Posted by News Fetcher on March 02 '17 at 12:20 AM
By BeauHD from Slashdot's forgot-my-keys department:
tedlistens writes from a report via Fast Company: Axon, Taser's growing police camera division, has announced a new wireless sensor for gun and Taser holsters that can detect when a weapon is drawn and automatically activate all nearby cameras. The sensor, Signal Sidearm, is part of a suite of products aimed at reducing the possibility that officers will fail to switch on their cameras during encounters with the public. It happens more than it should: Last year in Chicago, for instance, an officer apparently forgot to turn on his camera before fatally shooting and killing an unarmed 18-year-old named Paul O'Neal. Taser isn't alone in trying to address this and other technical and procedural issues with cameras, but reformers emphasize that just as body cameras won't solve problems with policing, new sensors won't prevent officers from failing to record. Fast Company adds: "Automatically-activated cameras won't be completely effective at providing oversight of police encounters: As happened when Baton Rouge police shot Alton Sterling last year, cameras can fall off during physical encounters, a problem that Taser has worked to address. They can also malfunction, or videos can be deleted.

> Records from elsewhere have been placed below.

ordered Sn₀.₂₅Ge₀.₇₅S₀.₂₅Se₀.₇₅ (Pm), bismuth at the germanium position (next to 1 S and 2 Se), substituted fraction x = 1/12 by r2SCAN+rVV10 -> substitution energy E_sub 0.59 eV
ordered Ga₂.₅Al₀.₅N₂As (P3m1), carbon at the nitrogen position (site 2 of 4), substituted fraction x = 1/12 by WC (remark: doubtful: it includes the strain energy of another functional's geometry) -> substitution energy E_sub 0.98 eV
HfZr2SiO8 (I-4), Ga substituting for Si, 1 in 4 by DFT (PBE) (remark: doubtful: it includes the strain energy of another functional's geometry) -> substitution energy E_sub 4.80 eV
Ta₅Si₃ (Fmmm), antimony at the silicon position (10-fold site), substituted fraction x = 1/12 by DFT (PBE) (remark: doubtful: it includes the strain energy of another functional's geometry) -> substitution energy E_sub 1.84 eV
ordered Ge₁.₅Si₁.₅N₄ (P-6), indium at the germanium position, substituted fraction x = 1/6 by r2SCAN+rVV10 (remark: doubtful: it includes the strain energy of another functional's geometry) -> substitution energy E_sub 2.99 eV
SrB₆ (Pm-3m), sodium at the strontium position, substituted fraction x = 1/8 by AM05 (remark: doubtful: it includes the strain energy of another functional's geometry) -> substitution energy E_sub 2.81 eV
Ni2AuAlSb2 (R3m), Pb substituting for Sb (4-fold site), 1 in 8 by DFT (PBEsol) -> substitution energy E_sub 0.84 eV
NaLiHg (P-6m2), In substituting for Li, 1 in 12 by DFT (PBE) (remark: doubtful) -> substitution energy E_sub -0.14 eV
ordered Cd₀.₅Zn₀.₅Se₀.₅Te₀.₅ (R3m), gallium at the cadmium position, substituted fraction x = 1/7 by SevenNet-0 (machine-learned potential) -> substitution energy E_sub 0.19 eV
cubic Laves phase ScAl₂, titanium at the scandium position, substituted fraction x = 1/8 by DFT-LDA (remark: doubtful: it includes the strain energy of another functional's geometry) -> substitution energy E_sub 0.64 eV
Mg₂PtO₄ (Imma), silver at the magnesium position (4-fold site), substituted fraction x = 1/8 by DFT (PBE) (remark: doubtful: it includes the strain energy of another functional's geometry) -> substitution energy E_sub 5.72 eV
Rb2ClI (P4/mmm), Te substituting for Cl, 1 in 8 by DFT (PBEsol) -> substitution energy E_sub 3.23 eV
Ga₂NAs (R3m), carbon at the nitrogen position, substituted fraction x = 1/7 by DFT (PBEsol) -> substitution energy E_sub 1.07 eV
tausonite (SrTiO₃), niobium at the titanium position, substituted fraction x = 1/8 by DFT (PBE) -> substitution energy E_sub 1.11 eV
ordered W₀.₅Mo₀.₅S₂ (P-6m2), antimony at the tungsten position, substituted fraction x = 1/4 by DFT (PBE) (remark: doubtful: it includes the strain energy of another functional's geometry) -> substitution energy E_sub 5.85 eV
tetragonal WO₃ (P4/ncc), niobium at the tungsten position, substituted fraction x = 1/8 by PET-MAD-S 1.6 (machine-learned potential) -> substitution energy E_sub 0.20 eV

And civil liberties advocates complain that cameras are only as effective as the rules that guide their use: [...] the ACLU has complained that current city policy allowing officers to switch cameras off for privacy reasons gives police too much discretion over when to record. Other issues with cameras being resolved at the local level include the heavy costs of cloud video storage, and the question of whether officers are allowed to view their footage immediately after violent encounters -- a privilege not extended to the public."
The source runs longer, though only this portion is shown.